- **EXCERPTED TEXT**:

______________________________

Manage alerts#
In addition to Simple HTTPS uptime checks, we also have a set of alerts that are configured in support deployments using Jsonnet in our Infrastructure. More about these alerts at Alerts configured with Jsonnet
What to do when an alert fires based on its type and severity#
When an alert fires a person should decide how to handle it based on the type of alert and its severity. The general steps to take for any alert are:
Validate/invalidate as quickly as possible if we are dealing with an outage
If an outage, then add the P1 priority to the PD incident and follow the incident process
If not an outage, then time-box yourself to 30 min and either debug or fix it if you know how
After 30min, use your judgement to decide if you need to create a follow-up issue to investigate further. It might be that you believe that extra time invested won’t bring any light into the root cause. This is ok. Just leave a note in PD.
Close the alert in PD and link to the issue if you created one
Below are some guidelines on how to handle the different types of alerts we have configured.

______________________________

- **TASKS AND EXERCISES**:
A. For each statement, indicate whether it agrees with the text on managing alerts, replying yes or no and quoting the deciding words: (i) An incident that proves to be an outage should be given the P1 priority. (ii) A follow-up issue must be created for every alert once 30 minutes have passed. (iii) The alerts set up in support deployments are configured using Jsonnet.
B. According to the text on managing alerts, on what two characteristics of an alert should a person base the decision about how to handle it?

- **AVAILABLE DATA**:
______________________________

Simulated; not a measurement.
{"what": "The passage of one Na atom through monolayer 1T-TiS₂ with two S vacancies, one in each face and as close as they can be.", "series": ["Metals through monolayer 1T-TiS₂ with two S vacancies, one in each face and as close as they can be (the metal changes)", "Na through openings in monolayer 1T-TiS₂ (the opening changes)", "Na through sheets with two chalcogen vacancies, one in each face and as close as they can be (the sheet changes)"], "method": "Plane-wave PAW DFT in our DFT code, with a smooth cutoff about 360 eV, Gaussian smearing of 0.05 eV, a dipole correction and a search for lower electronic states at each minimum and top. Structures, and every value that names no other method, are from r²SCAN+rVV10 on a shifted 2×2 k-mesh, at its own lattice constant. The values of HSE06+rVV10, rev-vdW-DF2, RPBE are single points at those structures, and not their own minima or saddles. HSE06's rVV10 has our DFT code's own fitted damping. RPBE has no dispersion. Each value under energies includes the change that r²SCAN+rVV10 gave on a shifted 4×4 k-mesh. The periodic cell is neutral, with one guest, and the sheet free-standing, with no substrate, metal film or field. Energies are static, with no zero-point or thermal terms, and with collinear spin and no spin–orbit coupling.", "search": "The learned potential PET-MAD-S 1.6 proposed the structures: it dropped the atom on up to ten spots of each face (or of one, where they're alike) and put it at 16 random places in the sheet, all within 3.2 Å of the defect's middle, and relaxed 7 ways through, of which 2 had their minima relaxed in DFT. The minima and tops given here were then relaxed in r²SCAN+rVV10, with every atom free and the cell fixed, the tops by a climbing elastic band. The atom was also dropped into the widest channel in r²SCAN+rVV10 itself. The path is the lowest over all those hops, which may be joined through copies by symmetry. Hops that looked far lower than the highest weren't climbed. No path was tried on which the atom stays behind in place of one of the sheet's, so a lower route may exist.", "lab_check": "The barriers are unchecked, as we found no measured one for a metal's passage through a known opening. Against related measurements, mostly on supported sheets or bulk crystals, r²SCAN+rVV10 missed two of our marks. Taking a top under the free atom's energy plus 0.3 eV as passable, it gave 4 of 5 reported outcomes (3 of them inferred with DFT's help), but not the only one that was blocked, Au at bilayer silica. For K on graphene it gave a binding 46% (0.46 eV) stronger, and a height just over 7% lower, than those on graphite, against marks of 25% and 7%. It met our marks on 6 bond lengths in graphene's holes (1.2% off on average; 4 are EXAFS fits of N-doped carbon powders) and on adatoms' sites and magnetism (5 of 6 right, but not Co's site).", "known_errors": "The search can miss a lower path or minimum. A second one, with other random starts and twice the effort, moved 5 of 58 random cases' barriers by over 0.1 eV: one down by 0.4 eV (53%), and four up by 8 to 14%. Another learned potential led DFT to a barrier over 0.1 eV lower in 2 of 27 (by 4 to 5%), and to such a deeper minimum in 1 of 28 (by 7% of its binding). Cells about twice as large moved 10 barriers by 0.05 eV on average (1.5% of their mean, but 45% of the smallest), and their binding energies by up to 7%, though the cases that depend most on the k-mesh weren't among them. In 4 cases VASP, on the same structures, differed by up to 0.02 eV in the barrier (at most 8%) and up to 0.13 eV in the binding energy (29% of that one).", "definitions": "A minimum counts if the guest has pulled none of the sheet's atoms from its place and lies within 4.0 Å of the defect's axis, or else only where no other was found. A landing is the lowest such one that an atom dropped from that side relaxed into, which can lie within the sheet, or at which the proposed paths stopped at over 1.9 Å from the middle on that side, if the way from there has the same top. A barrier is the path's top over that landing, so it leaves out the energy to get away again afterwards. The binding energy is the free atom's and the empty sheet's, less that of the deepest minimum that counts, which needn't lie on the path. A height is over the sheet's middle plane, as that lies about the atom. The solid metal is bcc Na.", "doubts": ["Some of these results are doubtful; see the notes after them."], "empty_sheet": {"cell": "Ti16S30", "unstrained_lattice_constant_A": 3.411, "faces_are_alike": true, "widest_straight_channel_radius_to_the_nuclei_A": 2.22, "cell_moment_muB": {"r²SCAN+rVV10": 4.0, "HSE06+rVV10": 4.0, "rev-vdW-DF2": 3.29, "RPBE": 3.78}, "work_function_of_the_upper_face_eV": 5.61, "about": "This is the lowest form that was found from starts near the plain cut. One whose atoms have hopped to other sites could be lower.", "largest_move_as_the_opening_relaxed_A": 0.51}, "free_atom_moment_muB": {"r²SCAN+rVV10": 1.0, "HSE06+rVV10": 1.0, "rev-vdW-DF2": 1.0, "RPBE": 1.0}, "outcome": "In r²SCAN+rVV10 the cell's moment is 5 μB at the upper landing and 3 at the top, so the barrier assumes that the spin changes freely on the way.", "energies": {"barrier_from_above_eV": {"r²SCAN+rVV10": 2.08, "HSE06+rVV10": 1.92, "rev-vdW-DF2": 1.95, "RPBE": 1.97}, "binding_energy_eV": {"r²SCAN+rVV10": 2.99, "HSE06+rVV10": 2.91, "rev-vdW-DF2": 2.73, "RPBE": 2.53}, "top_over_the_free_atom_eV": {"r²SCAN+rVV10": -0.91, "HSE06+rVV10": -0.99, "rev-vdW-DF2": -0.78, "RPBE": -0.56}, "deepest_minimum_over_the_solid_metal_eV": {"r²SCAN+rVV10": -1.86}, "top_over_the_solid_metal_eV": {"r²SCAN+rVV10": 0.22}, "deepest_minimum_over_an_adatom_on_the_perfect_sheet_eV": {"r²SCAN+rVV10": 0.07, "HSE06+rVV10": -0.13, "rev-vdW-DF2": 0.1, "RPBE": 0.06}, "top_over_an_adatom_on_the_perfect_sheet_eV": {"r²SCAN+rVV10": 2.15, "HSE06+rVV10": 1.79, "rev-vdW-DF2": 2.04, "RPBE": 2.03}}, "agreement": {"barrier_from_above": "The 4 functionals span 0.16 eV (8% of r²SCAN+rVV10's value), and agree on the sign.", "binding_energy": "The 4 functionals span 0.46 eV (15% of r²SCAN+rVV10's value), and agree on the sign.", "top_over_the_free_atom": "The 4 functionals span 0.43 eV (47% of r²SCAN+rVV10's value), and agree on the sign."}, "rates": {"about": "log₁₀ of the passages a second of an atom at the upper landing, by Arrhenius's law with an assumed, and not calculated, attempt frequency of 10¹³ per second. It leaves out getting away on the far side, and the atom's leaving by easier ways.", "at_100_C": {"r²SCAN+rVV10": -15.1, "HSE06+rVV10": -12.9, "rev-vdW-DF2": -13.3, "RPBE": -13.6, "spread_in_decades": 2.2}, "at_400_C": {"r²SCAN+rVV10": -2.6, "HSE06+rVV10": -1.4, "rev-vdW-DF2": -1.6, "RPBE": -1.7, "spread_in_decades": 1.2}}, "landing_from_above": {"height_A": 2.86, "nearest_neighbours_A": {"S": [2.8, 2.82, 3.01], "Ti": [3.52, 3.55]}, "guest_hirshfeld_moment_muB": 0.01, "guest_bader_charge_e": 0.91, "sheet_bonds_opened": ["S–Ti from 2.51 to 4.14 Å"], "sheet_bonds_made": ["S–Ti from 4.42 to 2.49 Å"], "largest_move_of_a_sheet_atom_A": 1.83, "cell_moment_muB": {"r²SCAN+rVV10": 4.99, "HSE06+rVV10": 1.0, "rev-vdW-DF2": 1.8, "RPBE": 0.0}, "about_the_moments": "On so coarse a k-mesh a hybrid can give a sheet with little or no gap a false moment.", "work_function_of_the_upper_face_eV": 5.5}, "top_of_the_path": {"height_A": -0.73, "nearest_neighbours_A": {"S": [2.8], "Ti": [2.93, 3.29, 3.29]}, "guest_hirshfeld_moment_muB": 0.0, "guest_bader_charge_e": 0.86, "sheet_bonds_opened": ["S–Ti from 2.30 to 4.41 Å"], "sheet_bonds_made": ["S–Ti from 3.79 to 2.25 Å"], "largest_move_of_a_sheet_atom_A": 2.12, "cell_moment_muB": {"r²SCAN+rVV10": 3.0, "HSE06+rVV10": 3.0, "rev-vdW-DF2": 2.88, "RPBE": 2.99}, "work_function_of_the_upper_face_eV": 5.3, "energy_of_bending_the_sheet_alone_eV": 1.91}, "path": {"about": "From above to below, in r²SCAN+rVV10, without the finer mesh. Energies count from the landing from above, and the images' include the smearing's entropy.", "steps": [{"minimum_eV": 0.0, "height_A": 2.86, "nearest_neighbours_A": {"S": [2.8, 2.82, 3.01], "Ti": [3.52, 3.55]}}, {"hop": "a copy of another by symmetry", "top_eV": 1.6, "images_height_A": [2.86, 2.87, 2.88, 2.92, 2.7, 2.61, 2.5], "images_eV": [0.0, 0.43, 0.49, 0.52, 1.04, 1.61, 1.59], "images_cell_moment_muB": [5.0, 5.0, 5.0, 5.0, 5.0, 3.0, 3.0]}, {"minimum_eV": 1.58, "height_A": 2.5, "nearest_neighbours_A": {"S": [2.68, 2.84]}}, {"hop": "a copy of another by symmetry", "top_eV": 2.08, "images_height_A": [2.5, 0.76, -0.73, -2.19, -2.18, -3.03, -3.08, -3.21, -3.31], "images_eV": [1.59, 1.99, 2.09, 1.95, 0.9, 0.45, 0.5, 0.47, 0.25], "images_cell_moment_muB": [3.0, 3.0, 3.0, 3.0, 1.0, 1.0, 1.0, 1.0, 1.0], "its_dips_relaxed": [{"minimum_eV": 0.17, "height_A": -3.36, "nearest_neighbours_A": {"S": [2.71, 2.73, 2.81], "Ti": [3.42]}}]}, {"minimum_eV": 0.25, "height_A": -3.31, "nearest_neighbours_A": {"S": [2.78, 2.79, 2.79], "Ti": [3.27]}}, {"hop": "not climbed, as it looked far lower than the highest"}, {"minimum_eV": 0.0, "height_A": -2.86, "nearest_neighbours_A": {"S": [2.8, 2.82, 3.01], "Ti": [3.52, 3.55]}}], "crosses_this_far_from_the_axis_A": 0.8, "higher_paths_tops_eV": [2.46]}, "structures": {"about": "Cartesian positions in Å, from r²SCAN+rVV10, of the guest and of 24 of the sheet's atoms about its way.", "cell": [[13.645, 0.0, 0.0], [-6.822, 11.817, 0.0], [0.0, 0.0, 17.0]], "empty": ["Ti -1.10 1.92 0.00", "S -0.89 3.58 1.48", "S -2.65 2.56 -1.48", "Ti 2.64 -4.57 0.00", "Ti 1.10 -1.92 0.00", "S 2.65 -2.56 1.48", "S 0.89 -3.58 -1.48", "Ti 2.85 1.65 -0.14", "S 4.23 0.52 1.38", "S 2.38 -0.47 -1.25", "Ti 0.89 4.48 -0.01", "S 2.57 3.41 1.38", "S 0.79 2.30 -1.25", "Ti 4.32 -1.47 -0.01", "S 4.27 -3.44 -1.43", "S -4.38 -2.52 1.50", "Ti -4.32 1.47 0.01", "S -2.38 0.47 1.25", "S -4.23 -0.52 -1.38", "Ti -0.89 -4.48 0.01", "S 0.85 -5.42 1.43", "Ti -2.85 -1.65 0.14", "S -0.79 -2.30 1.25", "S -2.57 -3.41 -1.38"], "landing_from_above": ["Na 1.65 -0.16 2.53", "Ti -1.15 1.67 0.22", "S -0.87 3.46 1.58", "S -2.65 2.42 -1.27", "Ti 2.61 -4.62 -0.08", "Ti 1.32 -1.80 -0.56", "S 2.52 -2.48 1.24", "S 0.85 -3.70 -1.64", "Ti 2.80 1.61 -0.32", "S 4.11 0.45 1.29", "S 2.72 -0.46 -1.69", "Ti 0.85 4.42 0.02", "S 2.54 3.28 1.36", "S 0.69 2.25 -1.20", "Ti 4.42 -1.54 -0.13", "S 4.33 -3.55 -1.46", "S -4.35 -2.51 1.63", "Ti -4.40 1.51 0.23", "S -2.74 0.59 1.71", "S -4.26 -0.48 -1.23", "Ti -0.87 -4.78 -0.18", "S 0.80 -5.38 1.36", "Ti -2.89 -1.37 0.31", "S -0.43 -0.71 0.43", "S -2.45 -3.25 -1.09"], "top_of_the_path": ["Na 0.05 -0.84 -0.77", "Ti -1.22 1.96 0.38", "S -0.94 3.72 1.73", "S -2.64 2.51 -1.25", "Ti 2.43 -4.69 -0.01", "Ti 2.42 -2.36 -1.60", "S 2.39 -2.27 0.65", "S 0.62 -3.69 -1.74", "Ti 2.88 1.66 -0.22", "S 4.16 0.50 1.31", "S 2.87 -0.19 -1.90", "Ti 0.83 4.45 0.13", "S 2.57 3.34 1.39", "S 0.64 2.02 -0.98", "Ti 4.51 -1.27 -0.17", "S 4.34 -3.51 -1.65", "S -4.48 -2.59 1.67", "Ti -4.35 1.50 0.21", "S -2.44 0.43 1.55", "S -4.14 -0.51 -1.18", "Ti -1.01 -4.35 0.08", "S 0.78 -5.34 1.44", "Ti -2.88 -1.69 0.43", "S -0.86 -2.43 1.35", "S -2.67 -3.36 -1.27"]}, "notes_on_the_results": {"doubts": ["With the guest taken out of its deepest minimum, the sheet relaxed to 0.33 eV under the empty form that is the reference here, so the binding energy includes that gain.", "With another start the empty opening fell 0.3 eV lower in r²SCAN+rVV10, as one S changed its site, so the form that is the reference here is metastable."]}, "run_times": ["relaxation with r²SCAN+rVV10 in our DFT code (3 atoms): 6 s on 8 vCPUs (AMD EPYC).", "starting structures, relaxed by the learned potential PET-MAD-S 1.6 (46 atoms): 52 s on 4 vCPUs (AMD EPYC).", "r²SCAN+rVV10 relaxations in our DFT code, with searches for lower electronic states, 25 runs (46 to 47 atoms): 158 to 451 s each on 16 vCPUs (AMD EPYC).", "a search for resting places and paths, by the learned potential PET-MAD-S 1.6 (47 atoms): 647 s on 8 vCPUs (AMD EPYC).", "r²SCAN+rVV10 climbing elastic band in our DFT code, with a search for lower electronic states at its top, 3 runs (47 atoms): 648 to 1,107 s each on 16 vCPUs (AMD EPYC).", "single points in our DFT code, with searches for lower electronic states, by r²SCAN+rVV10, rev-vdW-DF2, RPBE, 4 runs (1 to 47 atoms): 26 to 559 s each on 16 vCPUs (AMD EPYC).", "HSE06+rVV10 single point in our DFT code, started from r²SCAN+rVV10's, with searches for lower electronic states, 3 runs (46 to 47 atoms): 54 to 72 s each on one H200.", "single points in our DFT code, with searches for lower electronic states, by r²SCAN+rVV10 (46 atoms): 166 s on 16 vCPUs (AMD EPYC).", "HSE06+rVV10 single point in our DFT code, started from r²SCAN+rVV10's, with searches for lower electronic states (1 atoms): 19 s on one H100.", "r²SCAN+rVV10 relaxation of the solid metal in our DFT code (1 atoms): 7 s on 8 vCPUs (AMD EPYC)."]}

______________________________

- **RESULTS OF THE EXERCISE**:
A.
(i) Yes: "If an outage, then add the P1 priority to the PD incident"
(ii) No: "After 30min, use your judgement to decide if you need to create a follow-up issue to investigate further."
(iii) Yes: "a set of alerts that are configured in support deployments using Jsonnet"

B. The type of alert and its severity.